Please use our new community site for future posts.

Back To Board

A Dozen Brian Giles: Small Samples in Action

Posted By Kurt

A lot of complaints about play results or inaccurate statistics elicits the reply - that's just the result of viewing a small sample of games. I suspect that's not always a satisfying response, particularly when its YOUR player who's underperforming over that small sample. I think we tend to ignore our players who are OVERPERFORMING, but that's another issue. The issue here is: Is there evidence that players will approach expected levels of performance given our observations that in relatively small numbers of games they appear not to.
One aspect of sampling theory that is misunderstood is that it is not so much that sample estimates will approach population (or true) values as the sample grows bigger, but that sample estimates will approach population values as results are aggregated over repeated samples. That is, it's not that you have to play a 1,000 game season for stats to even out, but that stats should "even out" over multiple replications of the same season - and multiple replications is exactly what you see when you click on the "leagues" button.
I picked on Brian Giles because his name has come on on this page a few times by owners complaining that he's underperforming. I pooled his stats from the first 12 leagues (through about 60 games), then created a seasonal average based on the 616 actual plate appearances he had last year. Giles in fact varied considerably from league to league. In 9, he was putting up .246/.432/.362 numbers, but in 11, it was .367/.742/.454.
But, here are his actual 99 stats and his average PB stats over 12 leagues. I won't tell you which is which, because, as you'll see, it really doesn't matter a whole lot:
AB H 2B 3B HR RBI BB K Avg Slg OBP
521 164 33 03 39 115 95 80 .315 .614 .418
522 156 33 02 38 120 94 90 .299 .589 .406
Given differences in ball parks, and the overall upgrade pitching (true scrubs don't start), I'd say that what you get is a pretty acceptable statistical approximation.
A different issue is whether you should have to aggregate stats over a dozen trials to approximate reality. There's a case to be made that Giles should hit .300 with 39 HRs in every league. Mike's position is that this would be too predictable, and ultimately, too boring.

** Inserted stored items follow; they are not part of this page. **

{"compound": "C5H7N11O6", "space_group": "P-1", "system": "at a pressure of 2 GPa", "method": "rVV10", "calculated energy gap [eV]": 1.5}
{"compound": "TaNb2Mo8", "space_group": "C2/m", "method": "HISS+SOC", "calculated energy gap [eV]": 0.0}
{"compound": "hexagonal GaInO3", "space_group": "P63/mmc", "system": "sheared by +3.38% between the [11-20] and [0001] axes", "method": "DFT-LDA", "calculated energy gap [eV]": 1.5, "observed": "unstrained GaInO3 (β-Ga2O3 type, C2/m): band gap = 3.3 eV (approximate)"}
{"compound": "CoGeSc2Sn", "space_group": "C2/m", "method": "HSE", "calculated energy gap [eV]": 0.0}
{"compound": "Ag3CuTi4Zr4", "space_group": "I4mm", "method": "HSE", "calculated energy gap [eV]": 0.0}
{"compound": "Mn2PdTa3", "space_group": "P4/mmm", "method": "WC", "calculated energy gap [eV]": 0.0}
{"compound": "Hf2Se3Te3Zr", "space_group": "P3m1", "method": "HSE03", "calculated energy gap [eV]": 0.0}
{"compound": "CoIr5", "space_group": "Cmmm", "method": "LDA (VWN)", "calculated energy gap [eV]": 0.0}
{"compound": "InNaTe", "space_group": "Cmcm", "method": "optB88-vdW", "calculated energy gap [eV]": 0.0}
{"compound": "C2FeY", "space_group": "P4/nmm", "system": "at the lattice parameters of LuFeC2", "method": "HSE", "calculated energy gap [eV]": 0.0}
{"compound": "IrRu7", "space_group": "Fm-3m", "system": "+2.25% shear strain between [110] and [001]", "method": "LAK", "calculated energy gap [eV]": 0.0}
{"compound": "Mo2S5Se3Ta2", "space_group": "P3m1", "system": "at a pressure of 3 GPa", "method": "SG4", "calculated energy gap [eV]": 0.0}
{"compound": "BeCd5S5Se", "space_group": "Cm", "method": "GLLB-SC", "calculated energy gap [eV]": 2.4}
{"compound": "GeNO2Sc", "space_group": "Imma", "method": "HSE", "calculated energy gap [eV]": 2.5}
{"compound": "PbSe2Sn", "space_group": "Amm2", "system": "uniaxial strain ε = -1% along [010]", "method": "HSE", "calculated energy gap [eV]": 0.7}
{"compound": "GePdPtSi", "space_group": "Pm", "system": "uniaxial strain ε = +1% along [001]", "method": "AM05", "calculated energy gap [eV]": 0.0}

This is arguable, but the more I think about it, the more I agree with his position. There's a pragmatic reason - the game's alrorithms are not designed this way, to redesign the game on such a fundamental basis would probably take years. But, the philosophical reason is more compelling. If your team, say, has Brian Giles and A-Rod, and my team has Carlos Beltran and Miguel Tejada, the ODDS are that you will considerably more production from those two spots than me, and if our talent levels are similar elsewhere, you'll probably win more games. But, if I KNOW that will happen, why bother to play the games? Maybe, just maybe, you get the Brian Giles who hits .246, and I get the Carlos Beltran who slugs .600; and I have a chance to edge you out for the playoffs. Isn't this the hope that motivates teams and fans of ALL teams each year? If every Indian and every White Sox hit their expected values exactly this year, there would have been no reason to begin the season. But, just as you don't know which Brian Giles you'll get, the Indians don't know which Roberto or Sandy Alomar they will get, which David Justice, which Omar Vizquez. This way, there's still value in accumulating talent, but there's also a reason to play the games.